From the text on procedural Python for reproducibility, list the five numbered tasks that the class is going to work through together.

*EXERCISE PASSAGE*
——

Procedural Python for Reproducibility

The goal today is to take some of the ideas we developed last week, and do a couple things to make our lives easier:

  • Define standalone functions which accomplish tasks that we would like to do repeatedly
  • Put these functions in a place where we can easily use them without copy-pasting repeatedly
  • Think about how to make our analysis reproducible – both for the sake of our future selves, and for the sake of anyone who wants to replicate and/or build on our work.

To that end, we are going to work together to do the following tasks:

  1. Write a function which will download the Pronto data and the weather data

  2. Write two functions which, given the downloaded data, will load it, parse dates properly, and return a pandas array.

  3. Write a function which will group and join the trip and weather data into a single DataFrame, making use of the above functions.

  4. Develop some plots showing relationships in the data, and write a function which will create and save plots related to your analysis.

    • Number of rides per day over the course of the year (day-pass and annual members)
    • Number of rides per hour over the course of the day (day-pass and annual members)
    • Number of rides per day as a function of temperature (day-pass and annual members)
  5. Write a master script that you – or anyone – can run, which will produce your analysis from scratch.

Today during the class time we will walk through accomplishing these tasks together.


We ended up creating a file that looks like this:

# pronto_utils.py

from urllib import request
import os
import pandas as pd


TRIP_DATA = "https://data.seattle.gov/api/views/tw7j-dfaw/rows.csv?accessType=DOWNLOAD"

——

*RECORD SET*
Calculated properties

compound, symmetry, case, functional, remark, result
D0c Pt3Al, -, "Pd-on-Al substitution, 25% Pd", DFT (r2SCAN), -, density of states within about 0.4 eV of the Fermi level 0.837 states/eV per atom
La2MnIr3P4, P-4m2, -, mBEEF, -, density of states within about 0.4 eV of the Fermi level 0.464 states/eV per atom
HfPt6Cu, P4/mmm, "Zn-on-Cu substitution, 1 in 4", HSE03, -, density of states within about 0.4 eV of the Fermi level 0.623 states/eV per atom
RuB2, Pmmn, "Li substituting for Ru, 1 in 8", DFT (r2SCAN), -, density of states within about 0.4 eV of the Fermi level 0.226 states/eV per atom
NbRhNi8Al2, P4/mmm, -, DFT-PBEsol, -, density of states within about 0.4 eV of the Fermi level 0.908 states/eV per atom
SrPdAu4, P-6m2, "Hf-on-Sr substitution, 1 in 6", DFT (r2SCAN), -, density of states within about 0.4 eV of the Fermi level 0.363 states/eV per atom
A15 triniobium aluminide, Pm-3n, "Mg-on-Al substitution, 1 in 16", hybrid DFT (HSE06), -, density of states within about 0.4 eV of the Fermi level 0.883 states/eV per atom
TaNb2Rh3, P4/mmm, "Hf-on-Ta substitution, 1 in 4", r2SCAN+rVV10, -, density of states within about 0.4 eV of the Fermi level 0.779 states/eV per atom
A15 V3Pd, Pm-3n, "Nb substituting for V, 1 in 24", DFT (r2SCAN), -, density of states within about 0.4 eV of the Fermi level 1.263 states/eV per atom
W3MoCrN5, P3m1, "Zr-on-W substitution (site 2 of 3), 1 in 12", rVV10, -, density of states within about 0.4 eV of the Fermi level 0.634 states/eV per atom
Hf2NiSi2, C2/m, -, HSEsol, "doubtful: the average over energy may be far from the value at the Fermi level itself, and can even change the other way", density of states within about 0.4 eV of the Fermi level 0.366 states/eV per atom
B2 MnPd, Pm-3m, "Bi substituting for Mn, 1 in 16", N12, -, density of states within about 0.4 eV of the Fermi level 0.717 states/eV per atom; spin polarisation near the Fermi level 0.28 %; net spin moment of the cell 3.529 μB; largest spin moment on one atom 3.707 μB
Ca2GaBi4, I4/mmm, "neutral vacant Ga site, 28-atom cell", DFT-PBEsol, doubtful, density of states within about 0.4 eV of the Fermi level 0.452 states/eV per atom
TiMo5Al2, P-4m2, "neutral Ti vacancy, 32-atom cell", DFT-PBEsol, -, density of states within about 0.4 eV of the Fermi level 0.692 states/eV per atom
Fe6CoGe, R-3m, "neutral B interstitial, 32-atom cell", DFT (r2SCAN), -, density of states within about 0.4 eV of the Fermi level 0.507 states/eV per atom; spin polarisation near the Fermi level -33.64 %; net spin moment of the cell 69.03 μB; largest spin moment on one atom 2.914 μB
PdAuIn4, P4/mmm, "neutral Pd antisite on the Au site, 24-atom cell", r2SCAN+D3(BJ)-ATM, -, density of states within about 0.4 eV of the Fermi level 0.357 states/eV per atom
D022 TaPd3, -, "Pb-on-Ta substitution, 1 in 9", DFT-PBEsol, -, density of states within about 0.4 eV of the Fermi level 0.403 states/eV per atom
Mn3Ir3Co3Pb2Si, Imm2, -, DFT (r2SCAN), -, density of states within about 0.4 eV of the Fermi level 0.352 states/eV per atom; spin polarisation near the Fermi level 37.17 %; shear modulus (Hill average) 58.79 GPa; Young's modulus (Hill average) 158.3 GPa; highest zone-centre vibration of the computed cell 331.4 cm⁻¹; largest spin moment on one atom 3.768 μB
MnFeAl, P4/nmm, -, PBEsol+SOC, -, "density of states within about 0.4 eV of the Fermi level 1.028 states/eV per atom; largest spin moment on one atom 1.754 μB; largest orbital moment on one atom, in size 0.034 μB"
Au4Ag2Li3, C2/m, -, DFT-PBEsol, -, density of states within about 0.4 eV of the Fermi level 0.247 states/eV per atom
Zr2VCo3, R-3m, "neutral vanadium antisite on the Zr site, 24-atom cell", PBEsol+SOC, -, "density of states within about 0.4 eV of the Fermi level 1.072 states/eV per atom; net spin moment of the cell 1.881 μB; largest spin moment on one atom 1.207 μB; largest orbital moment on one atom, in size 0.024 μB"
Hf3Pd3Zn2, P63/mcm, "Cu-on-Zn substitution, 1 in 8", DFT-PBEsol, "doubtful: the average over energy may be far from the value at the Fermi level itself, and can even change the other way", density of states within about 0.4 eV of the Fermi level 0.654 states/eV per atom
SrMgZnGe2, I-4m2, "neutral Ge antisite on the Zn site, 25-atom cell", r2SCAN+SOC, -, density of states within about 0.4 eV of the Fermi level 0.324 states/eV per atom
Hf3Co4Si4, Immm, "neutral Si antisite on the Co site, 33-atom cell", DFT-PBEsol, -, density of states within about 0.4 eV of the Fermi level 0.545 states/eV per atom
Ta2PdSe6, C2/m, "Bi-on-Se substitution (site 2 of 3), 1 in 18", rVV10, -, density of states within about 0.4 eV of the Fermi level 0.311 states/eV per atom
Ta7Mo, P2/m, "neutral Ta antisite on the Mo site, 32-atom cell", DFT (r2SCAN), -, density of states within about 0.4 eV of the Fermi level 1.173 states/eV per atom
Y2NbIr3, P63/mmc, -, DFT (r2SCAN), -, density of states within about 0.4 eV of the Fermi level 0.639 states/eV per atom
Nb4GaGe, P4/mcc, -, DFT-PBEsol, -, density of states within about 0.4 eV of the Fermi level 0.695 states/eV per atom; shear modulus (Hill average) 98.63 GPa; Young's modulus (Hill average) 251.8 GPa; elastic constant C11 299.9 GPa; elastic constant C12 121.0 GPa; elastic constant C13 144.7 GPa
MoAl12, Im-3, "Ti-on-Al substitution, 4.17% Ti", r2SCAN+SOC, -, density of states within about 0.4 eV of the Fermi level 0.374 states/eV per atom
Zr3Nb2N5, C2/m, -, OFR2, -, density of states within about 0.4 eV of the Fermi level 0.336 states/eV per atom
molybdenum mononitride (MoN), P63/mmc, "Zn-on-Mo substitution (site 1 of 2), 1 in 16", vdW-DF3-opt1, -, density of states within about 0.4 eV of the Fermi level 0.379 states/eV per atom
Co4InAl3, Pmmm, -, AM05, -, density of states within about 0.4 eV of the Fermi level 0.601 states/eV per atom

——

*RESPONSE BELOW*
1. Write a function which will download the Pronto data and the weather data.
2. Write two functions which, given the downloaded data, will load it, parse dates properly, and return a pandas array.
3. Write a function which will group and join the trip and weather data into a single DataFrame, making use of the above functions.
4. Develop some plots showing relationships in the data, and write a function which will create and save plots related to your analysis:
- Number of rides per day over the course of the year (day-pass and annual members)
- Number of rides per hour over the course of the day (day-pass and annual members)
- Number of rides per day as a function of temperature (day-pass and annual members)
5. Write a master script that you – or anyone – can run, which will produce your analysis from scratch.